Samidoun: Canadian federal corporation 1279374-1.

Status: active, since March 3, 2021. Three directors: Charlotte Lynne Kates, Vancouver. Dave Diewert, also of Vancouver, and Thomas Gerhard Hofland, of the Netherlands.

Annual filings in 2022, 2023 and 2024, done. Last annual meeting: 2023.

Most federally-registered non-profit corporations, like Samidoun, don’t pay taxes. That’s a big benefit. Often they don’t pay HST on goods or services, either. Other benefits: being able to receive “gifts” from charities.

Now, being a non-profit like Samidoun isn’t exactly the same thing as being a charity. A charity has to stick to their charitable purposes — although, as the Sun has reported, some pro-Palestinian charities have been allowed to operate despite funding or possible links to extremism or terror, which is against the rules. But a non-profit? A non-profit can do pretty much whatever it wants to do.

Which Samidoun — full name: the Palestinian Prisoner Solidarity Network — does. Their record is clear, and has included advocating for the listed terrorist entity Hamas, and the Trudeau government lets them do it.
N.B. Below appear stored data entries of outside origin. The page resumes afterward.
## Sb₃O₆N in Cm, neutral missing nitrogen atom
ML-r²SCAN results
ΔM_tot per vacancy: 0.938 μ_B

## Ag₂BaSnTe₂Se₂ in C2, neutral missing silver atom
ML-r2SCAN+rVV10 results
ΔM_tot per vacancy: 0.001 μ_B

## Y2RuO7 in P21, neutral O vacancy
ML-r²SCAN results
ΔM_tot per vacancy: 0.874 μ_B

## W₅Tc₂C₇ in P-6m2, neutral missing carbon atom
ML-r²SCAN results
ΔM_tot per vacancy: 0.000 μ_B

## BiCuPtTe₂ in Cmc2₁, neutral missing tellurium atom
ML-r²SCAN results
ΔM_tot per vacancy: 0.001 μ_B

## La₂PbN in P6₃/mmc, neutral missing nitrogen atom
ML-r²SCAN results
ΔM_tot per vacancy: 0.000 μ_B

## Ge₃Ta₂O₈ in P2₁/c, neutral missing oxygen atom
ML-r²SCAN results
ΔM_tot per vacancy: 0.000 μ_B

## Cs₃AsO₄ in P6₃, neutral missing oxygen atom
ML-r2SCAN+rVV10 results
ΔM_tot per vacancy: 0.001 μ_B

## BiMg₅ in P6/mmm, neutral missing bismuth atom
ML-r²SCAN results
ΔM_tot per vacancy: 0.002 μ_B

## Sc₂Re₇N₁₄ in Ama2, neutral missing nitrogen atom
ML-r²SCAN results
ΔM_tot per vacancy: 0.003 μ_B

## AgCrSiO₄ in Imma, neutral missing oxygen atom
ML-r2SCAN+U results
ΔM_tot per vacancy: 0.000 μ_B

## Na₄Nd₃Hf₃Cr₃Te₄ in P4/mmm, neutral missing hafnium atom
ML-r²SCAN results
remark: 4f moments left out
ΔM_tot per vacancy: 0.238 μ_B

Estimates, from a fitted model

// Nd2O11Se4: ML-estimated atomic volume Ω is 14.6 Å^3
// InLaS12Tm6: ML-estimated atomic volume Ω is 22 Å^3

{"formula": "S69Ge31 glass", "xc": "ML-hybrid DFT (HSE06)", "remark": "a learned potential made the glass", "predicted Eg excluding tail states [eV]": 3.09}
{"formula": "Hf2Au on diamond(001)", "xc": "ML-r2SCAN with HSE06 band edges", "remark": "this method failed a lab check", "electron injection barrier [eV]": 4.05}
{"formula": "SbF3", "sg": "Pm-3m", "xc": "ML-DFT (r2SCAN)", "optical dielectric constant": 2.84}
{"formula": "FeNNi2", "sg": "Cmmm", "xc": "ML-DFT (r2SCAN)", "Drude plasma frequency [eV]": 3.79}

1. Ho1 O1 P1 Zn1 (space group R-3m): ML-r2SCAN+U static dielectric constant 17
2. Al3 Fe2 Pd3 Y3 (space group P-1): ML-r2SCAN meta-GGA formation energy -0.6 eV/atom
3. Ba4 Ge1 O1 (space group Cmcm), neutral missing barium atom (v_Ba), Ba-rich: ML-r2SCAN meta-GGA formation energy 0.8 eV
4. Mo1 Si1 Zr2 (space group P4/mmm): ML-DFT (PBEsol) phonon-limited resistivity at 300 K 30 μΩ cm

Properties predicted by machine learning:

[ML-r2SCAN+rVV10] As2 Hg1 Se6 (C2/m): average interband ε₂ between 800 and 2500 nm = 7.4
[ML-DFT-r2SCAN] Hf2IrGa (P4/mmm): average interband ε₂ between 800 and 2500 nm = 34.1
[ML-r2SCAN+rVV10] Ga1 Lu5 Te4 (Im-3m): average interband ε₂ between 800 and 2500 nm = 10.8
[ML-DFT-r2SCAN] Cu1 Ga4 La1 (Cmcm): average interband ε₂ between 800 and 2500 nm = 60.1
[ML-DFT-r2SCAN] Au3 In8 Zn2 (P-3c1): average interband ε₂ between 800 and 2500 nm = 66.3
[ML-DFT-r2SCAN] Ga2 In2 La1 Rh1 (Immm): average interband ε₂ between 800 and 2500 nm = 32.7
[ML-DFT-r2SCAN] Ga1 Hf1 Zn6 (P4/mmm): average interband ε₂ between 800 and 2500 nm = 44.0
[ML-DFT-r2SCAN] Ca1 Fe2 (P-3m1): average interband ε₂ between 800 and 2500 nm = 28.3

formula; symmetry; method; bulk elastic modulus [GPa]
Al2CuGe2O8; C2221; ML-r²SCAN; 127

For example: just this week, the aforementioned Kates — who happens to be a non-Canadian — popped off to Iran to receive, wait for it, a human rights award from Iran, the country that is considered to have the worst human rights record in the world, second only to Yemen.

There Charlotte was, her crewcut covered with a modest scarf — she was in Iran, after all, where women get tortured and killed for not doing so — beaming as she was lauded by the monsters present.

Other winners of the Eighth Annual Islamic Human Rights Award included Ismail Haniyeh, the head of Hamas’ “political bureau” until Israel sent him off to meet his 72 virgins last month. Also: Hossein Amir Abdollahian, the Iranian foreign affairs minister who was killed in a helicopter crash in May, and is assumedly now swapping virgins with Hanieyh in the Ninth Circle of Hell. Also honoured: Mohammed Reza Zahedi, a top officer in the banned Islamic Revolutionary Guard Corps. Israel sent him virgin-hunting back in April.

Now, for Charlotte Kates to honored with the likes of Haniyeh, Abdollahian and Zahedi is a big, big deal in Iran. Those dead terrorists are revered in terrorist-loving Iran. Does that mean our Samidoun gal supports terror, too?

To answer that, let’s look at some of Charlotte’s bon mots, shall we? These are quotes from Charlotte on just one day in April, on the steps of the Vancouver Art Gallery.

“Long live October Seventh! Long live October Seventh!”

“We stand with the brave Palestinian resistance, and their heroic and brave action on October Seventh.”

“The beautiful, brave and heroic resistance of the Palestinian people (Hamas, Hezbollah, Islamic Jihad and the Popular Front for the Liberation of Palestine).”

Those are pretty clear, aren’t they? Hamas, a listed terror group, is “beautiful, brave and heroic” after beheading Jewish babies, raping and mutilating Jewish girls, and torturing children and setting them on fire in front of their parents on Oct. 7, 2023. Charlotte said all of those things, and she’s still walking Vancouver’s streets. Neo-Nazis like Ernst Zundel and Jim Keegstra, from their own perch in Hell, can be forgiven for wondering why Charlotte Kates gets to say way worse things than they ever did.

That’s not all. Here’s some key facts about Samidoun, too.

Samidoun is literally banned in Germany, but headquartered on East First Avenue in Vancouver, B.C. In Israel, they are considered a full-on terror group.

Khaled Barakat is Samidoun’s co-founder and Kates’ partner, and has been explicitly referred to as a “PFLP leader” by the Popular Front for the Liberation of Palestine itself. He’s admitted to being a PFLP proxy on video. Israel says was part of the PFLP central committee. The Americans deported him in 2003 when his residency permit expired, and he mysteriously relocated to Canada thereafter.

Samidoun has been removed from Instagram and YouTube for violating the latter platform’s “violent criminal organizations policy,” which is pretty hard to do, considering that violent neo-Nazis and jihadists are still on there.

Samidoun gets a lot of money from something called the Alliance for Global Justice, whose website boasts that it supports “political prisoners” who are allegedly affiliated with Hamas, al-Qaeda, PFLP and others.

And so on and so on. Neither Kates nor Barakat have responded to questions sent to them.

Other questions: why is Charlotte Kates and her husband still here? Why is Samidoun banned elsewhere, but given special legal status by the Trudeau government? Why haven’t any of them been prosecuted for promoting hate and terror?

All good questions. We’ll have to wait for Prime Minister Pierre Poilievre for answers, I suspect.